Although he became a clergyman, his days in the cotton business were to prove important to him. He credited them with giving him the "training and experience (that) qualified me for a Registrar in the Church." For fifteen years, in addition to his regular duties as an Episcopal priest, Barry worked as a registrar for the missionary districts of Spokane, Washington, and Eastern Oregon, compiling both current and historical church records. His historical interests expanded to include the Pacific Northwest as a whole, and upon his retirement from the church Barry began devoting his full attention to the pursuit of accurate historical detail.
J. Neilson Barry did not believe in taking the easy route through life. Upon being ordained an Episcopal priest he asked "where was the weakest part of our Church, and got permission...to go there." "There" was Holy Trinity in Palouse, Washington, and for many years Barry divided his time between regular parochial work on the East coast and missions in the West. He built one church, two rectories, and three parish houses during the course of his ministerial career. In addition to serving in Palouse from 1895 to 1899, Barry served at St. Agnes Chapel of Trinity Parish in New York City (1899), Trinity Church in Spokane, Washington (1899-1904), Trinity Parish in Charles County, Maryland (1905-1906), St. Columba in Washington, D.C. (1906-1907), St. Stephen's Parish in Baker, Oregon (1907-1912), and St. Thomas Church in Washington, D.C. (1912-1913).
Barry's desire to serve where he felt he was most needed led him to retire from parochial work in 1913 in order to do volunteer work among prisoners in the city jail at Spokane, Washington, and to serve as a special probation officer for that city. One Spokane newspaper called him "a friend to every down-and-outer who has had the misfortune to land in the city jail." During World War I he took time out to serve in France with the YMCA. He officially retired from the Episcopal Church in 1922.
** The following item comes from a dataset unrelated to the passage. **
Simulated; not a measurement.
{"formula": "HfZr2Bi3", "space_group": "Cmcm", "property": "electric field gradients and quadrupole couplings", "method": {"name": "r²SCAN+rVV10", "program": "dft", "known_error": "In our tests on 74 crystals, 83 quadrupole couplings of various elements lay typically 10% from the measured ones, and within 25% four times in five, though small ones can be far off."}, "notes": ["The gradients are for atoms at rest. Vzz is the tensor's principal value of largest size. A coupling is the size of eQVzz/h, for the isotope's tabulated quadrupole moment Q (Stone, IAEA, INDC(NDS)-0833, 2021, and for Bi arXiv:2503.19488). A site's number counts its element's sites in the structure's order. The gradients are calculated with harder PAW data than usual, which can change the gradients at elements other than Bi by about a tenth.", "Spin–orbit coupling is left out, which can move the gradients at and beside Hf and Bi. In our tests it moved some heavy elements' by next to nothing, and Bi's in Bi₂Se₃ by over half."], "caution": "Some of these results are doubtful; see the notes after them.", "structure": {"cell": {"a": 3.835, "b": 10.784, "c": 14.367}, "sites": [["Hf", "4c", 0, 0.1067, 0.25], ["Zr", "8f", 0, 0.4282, 0.1095], ["Bi", "4c", 0, 0.8209, 0.25], ["Bi", "8f", 0, 0.1416, 0.0507]], "relaxed_in": "r²SCAN+rVV10", "starting_structure": "a calculated one, made by putting other elements into a structure from the Materials Project or the Crystallography Open Database and relaxing it with the learned potential PET-OMat"}, "values": {"sites": {"Hf": {"Vzz_1e21_V_per_m2": 6.69, "asymmetry": 0.17, "isotope": "177Hf", "quadrupole_coupling_size_MHz": 545, "highest_NQR_line_MHz": 116}, "Zr": {"Vzz_1e21_V_per_m2": -2.8, "asymmetry": 0.39, "isotope": "91Zr", "quadrupole_coupling_size_MHz": 11.9, "highest_NQR_line_MHz": 3.48}, "Bi1": {"Vzz_1e21_V_per_m2": -4.72, "asymmetry": 0.09, "Vzz_axis": "along a", "isotope": "209Bi", "quadrupole_coupling_size_MHz": 48.1, "highest_NQR_line_MHz": 8.02}, "Bi2": {"Vzz_1e21_V_per_m2": -32.7, "asymmetry": 0.3, "Vzz_axis": "at 22° to its shortest bond (to Hf)", "isotope": "209Bi", "quadrupole_coupling_size_MHz": 333, "highest_NQR_line_MHz": 55.1}}}, "ground_state": {"method": "r²SCAN+rVV10", "program": "dft", "energy_above_hull_meV_per_atom": 0, "magnetic_order": "none"}, "notes_on_the_results": {"notes": ["By Löwdin's projections, Bi1's p orbital along the axis of Vzz holds 1.22 electrons, and the two across it 1.23 each on average; Bi2's p orbital along the axis of Vzz holds 1.26 electrons, and the two across it 1.13 each on average. These counts move charge from anions to cations, so they compare only between sites with like neighbours, and to about 0.03 electron. In our tests an imbalance of under 0.2 electron followed the gradient poorly.", "At Hf and Zr, a coarser mesh of k-points may change the gradient by up to a quarter, or by 0.04 × 10²¹ V/m² where it is small."]}, "run_times": {"this_property": ["r²SCAN+rVV10 single point with electric field gradients, 2 runs (12 atoms, 800 eV cutoff): 51 s (300 k-points) and 67 s (648 k-points) on 16 vCPUs (AMD EPYC).", "r²SCAN+rVV10 single point (12 atoms, 300 k-points): 30 s on 16 vCPUs (AMD EPYC).", "Together these used 39 vCPU-minutes."]}}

After leaving the ministry Barry settled in Portland, Oregon, where he built a home on Greenleaf Drive he named "Barrycrest." Historical research became the primary focus of his retirement years in Portland. "What...caused my interest in early history is the variation, and often contradiction between the valid, authentic primary sources and the secondary literature," he wrote in 1960. His goal was to "ferret out valid, authentic, verifiable primary sources" and bring them to light. By 1933, he claimed to have studied 106 journals and memoirs of the early travelers in the Pacific Northwest. In addition to documentary research, he was able to talk or correspond with many of the pioneers of the region. "When I came to this country from New York for the first time...I dined with Mr. Henry Spalding, son of the pioneer, and boarded with one of the survivors of the Whitman massacre," he wrote to the president of Whitman College. Barry was a life-long student, and in addition to taking advanced courses at Columbia University and the University of Oregon, he earned a Bachelor of Arts degree in History at age sixty from Albany College in Oregon. He taught American History for one year at Hill Military Academy in Portland and was the author of about three hundred historical articles for newspapers and journals. He co-authored one book of historical tales for children, entitled Redskin and Pioneer (1932), and wrote an unpublished book on the trails of Idaho. He was a longtime member of the Spokane Historical Society, Oregon and Washington historical societies, Sons of the American Revolution, and, in the 1920s, was the secretary and guiding force behind the Trail Seekers, Inc., an organization that encouraged historical research and writing by young people.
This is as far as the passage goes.